Statement of Former Security Officials

I have posted the statement of former security officials that has been submitted to Congress. In that statement, the former officials lay out concisely the case for concluding that “there is no factual basis for the declaration of a national emergency for the purpose of circumventing the appropriations process and reprogramming billions of dollars in funding to construct a wall at the southern border, as directed by” President Trump.

4 thoughts on “Statement of Former Security Officials”

  1. Well, I certainly don’t agree with what Trump is doing, but I can’t see the courts getting in his way. He is commander in chief and if he and the Republican Senate believe our continued failure to keep people from crossing the border illegally has resulted in an emergency, who are the courts to disagree? The mistake was to give presidents the power to virtually irreversibly declare such emergencies. In theory, the Supreme Court could decide that that whole exercise violated the original understanding of the Constitution, but all of Court history is against such a hope.

  2. I am not now speaking as a lawyer (which I am). But isn’t there something wrong with a legal system that is not connected to reality? The facts conclusively establish that no emergency exists, and the racist toddler president said that he didn’t have to declare an emergency, so we know that he doesn’t believe that one exists.
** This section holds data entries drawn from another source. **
Ba0.5Ca0.5SnO3/CaHfO3 interface on LaScO3(001)
functional: an ML model of a dielectric-dependent hybrid + spin-orbit coupling
remark: this method failed a lab check
electron barrier from the first layer into the second layer: 2.97 eV

Ba0.5Pb0.5ZrO3/Ba0.5Pb0.5TiO3 interface on PrScO3(001)
functional: an ML model of a dielectric-dependent hybrid + spin-orbit coupling
remark: this method failed a lab check
electron barrier from the first layer into the second layer: -1.36 eV

SrZr0.25Sn0.75O3/La0.5Y0.5Al0.25Sc0.75O3 interface on Ba0.5Sr0.5Zr0.25Sn0.75O3(001)
functional: an ML model of a dielectric-dependent hybrid + spin-orbit coupling
remark: this method failed a lab check
electron barrier from the first layer into the second layer: 1.52 eV

β-Al0.25In0.5Ga1.25O3/β-(In0.25Ga0.75)2O3 interface on β-Al0.75In0.25GaO3(−201)
functional: an ML model of a dielectric-dependent hybrid + spin-orbit coupling
remark: this method failed a lab check
electron barrier from the first layer into the second layer: -0.13 eV

KNb0.5Sb0.5O3/Na0.5Ag0.5TaO3 interface on PbTiO3(001)
functional: an ML model of a dielectric-dependent hybrid + spin-orbit coupling
remark: this method failed a lab check
electron barrier from the first layer into the second layer: -0.43 eV

β-Al0.5In0.25Ga1.25O3/β-(Al0.625Ga0.375)2O3 interface on β-Ga2O3(001)
functional: an ML model of a dielectric-dependent hybrid + spin-orbit coupling
remark: this method failed a lab check
electron barrier from the first layer into the second layer: 0.90 eV

LaInO3/KNb0.25Sb0.75O3 interface on KNb0.25Sb0.75O3(001)
functional: an ML model of a dielectric-dependent hybrid + spin-orbit coupling
remark: this method failed a lab check
electron barrier from the first layer into the second layer: -2.48 eV

YGa0.75Lu0.25O3/SrTi0.75Ge0.25O3 on YSc0.25In0.75O3(001)
functional: an ML model of a dielectric-dependent hybrid + spin-orbit coupling
remark: this method failed a lab check
electron barrier from the first layer into the second layer: -2.14 eV

BaHf0.25Ti0.75O3/Ba0.5Pb0.5TiO3 on LaScO3(001)
functional: an ML model of a dielectric-dependent hybrid + spin-orbit coupling
remark: this method failed a lab check
electron barrier from the first layer into the second layer: -0.11 eV

SrSnO3/SrZr0.5Sn0.5O3 interface on PbSn0.5Ti0.5O3(001)
functional: an ML model of a dielectric-dependent hybrid + spin-orbit coupling
remark: this method failed a lab check
electron barrier from the first layer into the second layer: 2.42 eV

β-Al0.25In0.25Ga1.5O3/β-Al1.25In0.5Ga0.25O3 interface on β-Al0.25In0.25Ga1.5O3(010)
functional: an ML model of a dielectric-dependent hybrid + spin-orbit coupling
remark: this method failed a lab check
electron barrier from the first layer into the second layer: 0.42 eV

BiAl0.75Lu0.25O3/BaSnO3 interface on BaHf0.75Ti0.25O3(001)
functional: an ML model of a dielectric-dependent hybrid + spin-orbit coupling
remark: this method failed a lab check
electron barrier from the first layer into the second layer: -0.84 eV

BaSn0.5Ti0.5O3/KTaO3 interface on AgTaO3(001)
functional: an ML model of a dielectric-dependent hybrid + spin-orbit coupling
remark: this method failed a lab check
electron barrier from the first layer into the second layer: -1.27 eV

NaTaO3/SrSnO3 on SrSnO3(001)
functional: an ML model of a dielectric-dependent hybrid + spin-orbit coupling
remark: this method failed a lab check
electron barrier from the first layer into the second layer: -0.25 eV

β-AlGaO3/β-Al0.75In0.25GaO3 interface on β-AlGaO3(001)
functional: an ML model of a dielectric-dependent hybrid + spin-orbit coupling
remark: this method failed a lab check
electron barrier from the first layer into the second layer: -0.58 eV

KNbO3/SrZrO3 on Sr0.5Pb0.5SnO3(001)
functional: an ML model of a dielectric-dependent hybrid + spin-orbit coupling
remark: this method failed a lab check
electron barrier from the first layer into the second layer: 2.50 eV

BaGe0.5Ti0.5O3/La0.5Y0.5Al0.75Lu0.25O3 interface on KSbO3(001)
functional: an ML model of a dielectric-dependent hybrid + spin-orbit coupling
remark: this method failed a lab check
electron barrier from the first layer into the second layer: 2.38 eV

PbTiO3/La0.5Y0.5Sc0.5Lu0.5O3 interface on KTa0.5Nb0.5O3(001)
functional: an ML model of a dielectric-dependent hybrid + spin-orbit coupling
remark: this method failed a lab check
electron barrier from the first layer into the second layer: 3.37 eV

β-Al0.25In0.25Ga1.5O3/β-Al1.5In0.25Ga0.25O3 interface on β-Al1.25In0.5Ga0.25O3(001)
functional: an ML model of a dielectric-dependent hybrid + spin-orbit coupling
remark: this method failed a lab check
electron barrier from the first layer into the second layer: 0.83 eV

PbTiO3/LaAl0.5In0.5O3 interface on PbHfO3(001)
functional: an ML model of a dielectric-dependent hybrid + spin-orbit coupling
remark: this method failed a lab check
electron barrier from the first layer into the second layer: 2.53 eV

SrGeO3/K0.5Ag0.5NbO3 interface on Sr0.5Ca0.5GeO3(001)
functional: an ML model of a dielectric-dependent hybrid + spin-orbit coupling
remark: this method failed a lab check
electron barrier from the first layer into the second layer: 0.43 eV

β-(Al0.625Ga0.375)2O3/β-Ga2O3 interface on β-Ga2O3(−201)
functional: an ML model of a dielectric-dependent hybrid + spin-orbit coupling
remark: this method failed a lab check
electron barrier from the first layer into the second layer: -1.04 eV

β-(Al0.25Ga0.75)2O3/β-Al1.25In0.25Ga0.5O3 interface on β-Ga2O3(−201)
functional: an ML model of a dielectric-dependent hybrid + spin-orbit coupling
remark: this method failed a lab check
electron barrier from the first layer into the second layer: 0.45 eV

NaTa0.25Sb0.75O3/SrTiO3 interface on Ba0.5Pb0.5TiO3(001)
functional: an ML model of a dielectric-dependent hybrid + spin-orbit coupling
remark: this method failed a lab check
electron barrier from the first layer into the second layer: 0.38 eV

Ba0.5Ca0.5Zr0.75Hf0.25O3/PbTiO3 interface on SrTiO3(001)
functional: an ML model of a dielectric-dependent hybrid + spin-orbit coupling
remark: this method failed a lab check
electron barrier from the first layer into the second layer: -1.72 eV

PbHf0.25Ti0.75O3/Sr0.5Pb0.5HfO3 interface on SrTiO3(001)
functional: an ML model of a dielectric-dependent hybrid + spin-orbit coupling
remark: this method failed a lab check
electron barrier from the first layer into the second layer: 1.34 eV

β-(In0.125Ga0.875)2O3/β-Al0.25In0.25Ga1.5O3 interface on β-Al0.75In0.25GaO3(001)
functional: an ML model of a dielectric-dependent hybrid + spin-orbit coupling
remark: this method failed a lab check
electron barrier from the first layer into the second layer: 0.17 eV

β-Ga2O3/β-Al0.25Ga1.75O3 on β-Al1.25Ga0.75O3(001)
functional: an ML model of a dielectric-dependent hybrid + spin-orbit coupling
remark: this method failed a lab check
electron barrier from the first layer into the second layer: 0.22 eV

β-Al0.5In0.25Ga1.25O3/β-Al1.5In0.25Ga0.25O3 interface on β-Al0.5In0.5GaO3(010)
functional: an ML model of a dielectric-dependent hybrid + spin-orbit coupling
remark: this method failed a lab check
electron barrier from the first layer into the second layer: 0.69 eV

β-In0.5Ga1.5O3/β-Al0.25In0.5Ga1.25O3 on β-AlGaO3(010)
functional: an ML model of a dielectric-dependent hybrid + spin-orbit coupling
remark: this method failed a lab check
electron barrier from the first layer into the second layer: 0.21 eV

SrZrO3/PbTiO3 on LSAT(001)
functional: an ML model of a dielectric-dependent hybrid + spin-orbit coupling
remark: this method failed a lab check
electron barrier from the first layer into the second layer: -1.93 eV

PbHfO3/KNbO3 interface on Ba0.5Pb0.5TiO3(001)
functional: an ML model of a dielectric-dependent hybrid + spin-orbit coupling
remark: this method failed a lab check
electron barrier from the first layer into the second layer: -0.97 eV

And we can be certain that the Republican senators don’t believe it either, even if they haven’t publicly acknowledged it, except that their leader, McConnell, effectively did so before he decided to support the racist toddler president. Yet the courts may feel obliged to play along.
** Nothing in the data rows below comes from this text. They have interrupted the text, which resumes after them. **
# Surrogate-model predictions for materials that may not exist (not first-principles results)

Na₂Tl₃B₃Ru₂O₁₀ (#148) was studied in ML-r2SCAN, where its mean linear thermal expansion at 300 K equals 13.5 ppm/K.

SrRhCuSi₂ (#119) was studied in ML-r²SCAN, quasi-harmonic to first order, where its mean linear thermal expansion at 300 K by r2SCAN equals 13.0 10⁻⁶/K.

Within ML-r²SCAN, quasi-harmonic to first order, YPtSi₃ (#10) is found to have a mean linear thermal expansion at 300 K by r2SCAN of 8.7 10⁻⁶/K.

Y₃Cu₂Zn₉ (#71) was studied in ML-r²SCAN, quasi-harmonic to first order, where its mean linear thermal expansion at 300 K by r2SCAN equals 17.0 10⁻⁶/K.

AgSb (#62) was studied in ML-r2SCAN, where its mean linear thermal expansion at 300 K equals 20.0 ppm/K.

Within ML-r2SCAN, BaPr₂Mg₄NiO₁₀ (#8) is found to have a mean linear thermal expansion at 300 K of 10.6 ppm/K.

Within ML-r²SCAN, quasi-harmonic to first order, UCrC2 (Pnma) is found to have a mean linear thermal expansion at 300 K by r2SCAN of 6.1 10⁻⁶/K.

Ba2SrNi3P6O21 (P21) was studied in ML-r2SCAN, where its mean linear thermal expansion at 300 K equals 9.9 ppm/K.

Within ML-r²SCAN, quasi-harmonic to first order, ScB (scandium monoboride) (#63) is found to have a mean linear thermal expansion at 300 K by r2SCAN of 7.9 10⁻⁶/K.

Within ML-r2SCAN, Y₁₅Ta₂BRh₉ (#216) is found to have a mean linear thermal expansion at 300 K of 9.2 ppm/K.

YIr₂Ga₂ (#139) was studied in ML-r2SCAN, where its mean linear thermal expansion at 300 K equals 9.1 ppm/K.

Within ML-r²SCAN, quasi-harmonic to first order, Na4B5C5 (C2/m) is found to have a mean linear thermal expansion at 300 K by r2SCAN of 11.5 10⁻⁶/K.

Within ML-r²SCAN, quasi-harmonic to first order, Ag₄Mg (#65) is found to have a mean linear thermal expansion at 300 K by r2SCAN of 20.5 10⁻⁶/K.

BaMgO₂ (#166) was studied in ML-r²SCAN, quasi-harmonic to first order, where its mean linear thermal expansion at 300 K by r2SCAN equals 16.4 10⁻⁶/K.

ZrIr6Sn4 (P6/mmm) was studied in ML-r²SCAN, quasi-harmonic to first order, where its mean linear thermal expansion at 300 K by r2SCAN equals 8.3 10⁻⁶/K.

Within ML-r²SCAN, quasi-harmonic to first order, K₃N (potassium nitride) (#62) is found to have a mean linear thermal expansion at 300 K by r2SCAN of 35.3 10⁻⁶/K.

ordered Sr₀.₅Ca₀.₅Au₂ (#191) was studied in ML-r²SCAN, quasi-harmonic to first order, where its mean linear thermal expansion at 300 K by r2SCAN equals 17.8 10⁻⁶/K.

Within ML-r²SCAN+U, Li₂Co₃MnO₈ (#12) is found to have a mean linear thermal expansion at 300 K of 7.8 ppm/K.

Within ML-r2SCAN, Hf₁₄Th₂N₁₇ (#63) is found to have a mean linear thermal expansion at 300 K of 6.6 ppm/K.

Within ML-r2SCAN, Au2AgIn (I4/mmm) is found to have a mean linear thermal expansion at 300 K of 22.4 ppm/K.

Ti₄₂Ga₁₄CuRuO₁₀ (#85) was studied in ML-r²SCAN, quasi-harmonic to first order, where its mean linear thermal expansion at 300 K by r2SCAN equals 8.5 10⁻⁶/K.

VIrIn₂ (#225) was studied in ML-r²SCAN, quasi-harmonic to first order, where its mean linear thermal expansion at 300 K by r2SCAN equals 11.7 10⁻⁶/K.

Within ML-r²SCAN, quasi-harmonic to first order, YPd₆Ge₄ (#166) is found to have a mean linear thermal expansion at 300 K by r2SCAN of 15.5 10⁻⁶/K.

Ca₂Pt₃Al (#166) was studied in ML-r²SCAN, quasi-harmonic to first order, where its mean linear thermal expansion at 300 K by r2SCAN equals 11.9 10⁻⁶/K.

Ca3Ni4Sn2Ru2Pb2 (I4/mmm) was studied in ML-r2SCAN, where its mean linear thermal expansion at 300 K equals 13.4 ppm/K.

Within ML-r²SCAN, quasi-harmonic to first order, rhombohedral sodium azide is found to have a mean linear thermal expansion at 300 K by r2SCAN of 36.9 10⁻⁶/K.

Ba₄HoNb₈ReO₁₈ (#47) was studied in ML-r²SCAN, quasi-harmonic to first order, where its mean linear thermal expansion at 300 K by r2SCAN equals 7.0 10⁻⁶/K.

SrCa3Pd4O12 (Pm) was studied in ML-r²SCAN, quasi-harmonic to first order, where its mean linear thermal expansion at 300 K by r2SCAN equals 8.2 10⁻⁶/K.

BaTi2Tc3 (P4/nmm) was studied in ML-r2SCAN, where its mean linear thermal expansion at 300 K equals 9.6 ppm/K.

G-phase Sc₆Ni₁₆Ge₇ was studied in ML-r²SCAN, quasi-harmonic to first order, where its mean linear thermal expansion at 300 K by r2SCAN equals 11.3 10⁻⁶/K.

Cu₂GeO₃ (#62) was studied in ML-r2SCAN, where its mean linear thermal expansion at 300 K equals 11.3 ppm/K.

Within ML-r²SCAN, quasi-harmonic to first order, YScSn₄Ge₂ (#65) is found to have a mean linear thermal expansion at 300 K by r2SCAN of 16.2 10⁻⁶/K.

    1. The best thing the courts could do would be to find the NEA itself unconstitutional. It is constitutionally problematical on so many levels.

  3. The Supreme Court of Canada had to consider the existence of a national emergency in a 1976, the Anti-Inflation Reference. The alleged emergency was rampant inflation, and the emergency measure was federal wage and price controls that applied in areas normally not of federal jurisdiction.
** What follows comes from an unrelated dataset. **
Neural-network predictions for known or invented materials (not calculations)

ML-r²SCAN with HSE06 band edges gives a Cu dopant on a Fe site in potassium iron telluride K4FeTe3 in C2/m, No. 12 (in the growth that favours it most) (remark: further charges may be stable) an energy of defect formation with the Fermi level at the gap centre of 0.51 eV. ML-r²SCAN+rVV10 with HSE06 band edges predicts that a Se dopant on a Br site in CaBr2·6H2O in P321, No. 150 (in the growth that favours it most) (remark: further charges may be stable) has an energy of defect formation with the Fermi level at the gap centre of 0.73 eV. ML-r²SCAN with HSE06 band edges predicts that an Al dopant on a Mg site in MgTiO3 (magnesium titanate) in R3c, No. 161 (in the growth that favours it most) (remark: further charges may be stable) has an energy of defect formation with the Fermi level at the gap centre of -1.08 eV. ML-r²SCAN with HSE06 band edges gives interstitial F in Co2(SeO3)(TeO3) in R-3, No. 148 (in the growth that favours it most) (remark: further charges may be stable) an energy of defect formation with the Fermi level at the gap centre of 0.89 eV. an ML model of the study of a defect (r²SCAN, against HSE06's band edges, with one trapped carrier's self-interaction removed) gives a Sb dopant on a Te site in TeSO4 in Cc, No. 9 (remark: further charges may be stable) an E_f(defect) at E_F = (E_V + E_C)/2 for the most favorable chemical potentials of 0.23 eV. ML-r²SCAN with HSE06 band edges predicts that a Fe dopant on a Ga site in C8H20Ga2O2 in P-1, No. 2 (in the growth that favours it most) (remark: further charges may be stable) has an energy of defect formation with the Fermi level at the gap centre of 1.70 eV. ML-r²SCAN with HSE06 band edges predicts that a F dopant on an O site in TiO2 (titanium dioxide) in Pbca, No. 61 (in the growth that favours it most) (remark: further charges may be stable) has an energy of defect formation with the Fermi level at the gap centre of -1.58 eV. ML-r²SCAN with HSE06 band edges gives a Zr dopant on an In site in calcium indium fluoride CaInF5 in C2/c, No. 15 (in the growth that favours it most) (remark: further charges may be stable) an energy of defect formation with the Fermi level at the gap centre of -1.23 eV. ML-r²SCAN with HSE06 band edges predicts that a Ba dopant on a Cs site in intermetallic Cs3RbAu2Bi2 in Pm, No. 6 (in the growth that favours it most) (remark: further charges may be stable) has an energy of defect formation with the Fermi level at the gap centre of 0.38 eV. ML-r²SCAN with HSE06 band edges predicts that Ba vacancy in Ba2NbN3 in C2/c (in the growth that favours it most) (remark: further charges may be stable) has an energy of defect formation with the Fermi level at the gap centre of 2.31 eV. ML-r²SCAN with HSE06 band edges gives Ce on Cu's site in Cu2TiSe3 in C2/m (in the growth that favours it most) (remark: further charges may be stable) an energy of defect formation with the Fermi level at the gap centre of 1.92 eV. ML-r²SCAN with HSE06 band edges predicts that the P self-interstitial in In8SbP7 in R-3m, No. 166 (in the growth that favours it most) (remark: further charges may be stable) has an energy of defect formation with the Fermi level at the gap centre of 2.19 eV. ML-r²SCAN with HSE06 band edges gives a Li dopant on a Cd site in cadmium beryllium sulfide Cd4BeS5 in I-4, No. 82 (in the growth that favours it most) (remark: further charges may be stable) an energy of defect formation with the Fermi level at the gap centre of 0.21 eV. ML-r²SCAN with HSE06 band edges predicts that the N self-interstitial in LaN (lanthanum nitride) in Fm-3m, No. 225 (in the growth that favours it most) (remark: further charges may be stable) has an energy of defect formation with the Fermi level at the gap centre of 1.71 eV. ML-r²SCAN with HSE06 band edges gives a vanadium dopant on a Ga site in scandium gallium nitride ScGa7N8 in Cm, No. 8 (in the growth that favours it most) (remark: further charges may be stable) an energy of defect formation with the Fermi level at the gap centre of 0.78 eV. an ML model of the study of a defect (r²SCAN, against HSE06's band edges) gives a Si dopant on a Ga site in GaP (gallium phosphide) in P6_3mc, No. 186 (remark: further charges may be stable) an E_f(defect) at E_F = (E_V + E_C)/2 for the most favorable chemical potentials of 0.34 eV. an ML model of the study of a defect (r²SCAN+rVV10, against HSE06's band edges) predicts that a P dopant on a Te site in mercury zinc telluride HgZn3Te4 in Pmn2_1, No. 31 (remark: further charges may be stable) has an E_f(defect) at E_F = (E_V + E_C)/2 for the most favorable chemical potentials of 0.36 eV. ML-r²SCAN+rVV10 with HSE06 band edges gives a Li dopant on a Cd site in cadmium zinc selenide Cd3ZnSe4 in P-43m, No. 215 (in the growth that favours it most) (remark: further charges may be stable) an energy of defect formation with the Fermi level at the gap centre of 0.29 eV. an ML model of the study of a defect (r²SCAN, against HSE06's band edges) predicts that N on O's site in LuTaO4 in P2/c (remark: further charges may be stable) has an E_f(defect) at E_F = (E_V + E_C)/2 for the most favorable chemical potentials of 1.37 eV. an ML model of the study of a defect (r²SCAN, against HSE06's band edges) predicts that a N dopant on an O site in calcium hafnium oxide Ca2HfO4 in Pbam, No. 55 (remark: further charges may be stable) has an E_f(defect) at E_F = (E_V + E_C)/2 for the most favorable chemical potentials of 1.33 eV. an ML model of the study of a defect (r²SCAN, against HSE06's band edges) predicts that a Mn dopant on an Y site in yttrium scandium oxide YSc3O6 in Ia-3, No. 206 (remark: further charges may be stable) has an E_f(defect) at E_F = (E_V + E_C)/2 for the most favorable chemical potentials of 0.34 eV. ML-r²SCAN+rVV10 with HSE06 band edges predicts that a vacant As site in SmAs7S12 in C2/m, No. 12 (in the growth that favours it most) (remark: further charges may be stable) has an energy of defect formation with the Fermi level at the gap centre of 0.40 eV. ML-r²SCAN with HSE06 band edges predicts that a S dopant on a Se site in CsRb3Te3Pt8Se9 in P-3m1, No. 164 (in the growth that favours it most) (remark: further charges may be stable) has an energy of defect formation with the Fermi level at the gap centre of 0.03 eV. ML-r²SCAN+rVV10 with HSE06 band edges predicts that a Cd-on-Ag antisite in Cd5Si3Ag10Ge2Te20 in I4/mmm, No. 139 (in the growth that favours it most) (remark: further charges may be stable) has an energy of defect formation with the Fermi level at the gap centre of 0.32 eV.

    There was federal legislation that did not use the term ’emergecncy’, and the Court had to decide if its absence mattered, given the submissions on the point. The Court did look at some extrinsic evidence as to whether there was an emergency, including an official statement of the Department of Finance.

    There might be some thoughts in the decision of use to people deciding how to challenge Trump’s alleged emergency. The Court in Canada split 4-3-2, with 7 judges voting to uphold the legislation, and the other two saying that it was not up to the Court to find an emergency when the legislation had not mentioned one.

    The headnote will probably give you enough of an idea of the kinds of ideas that came up.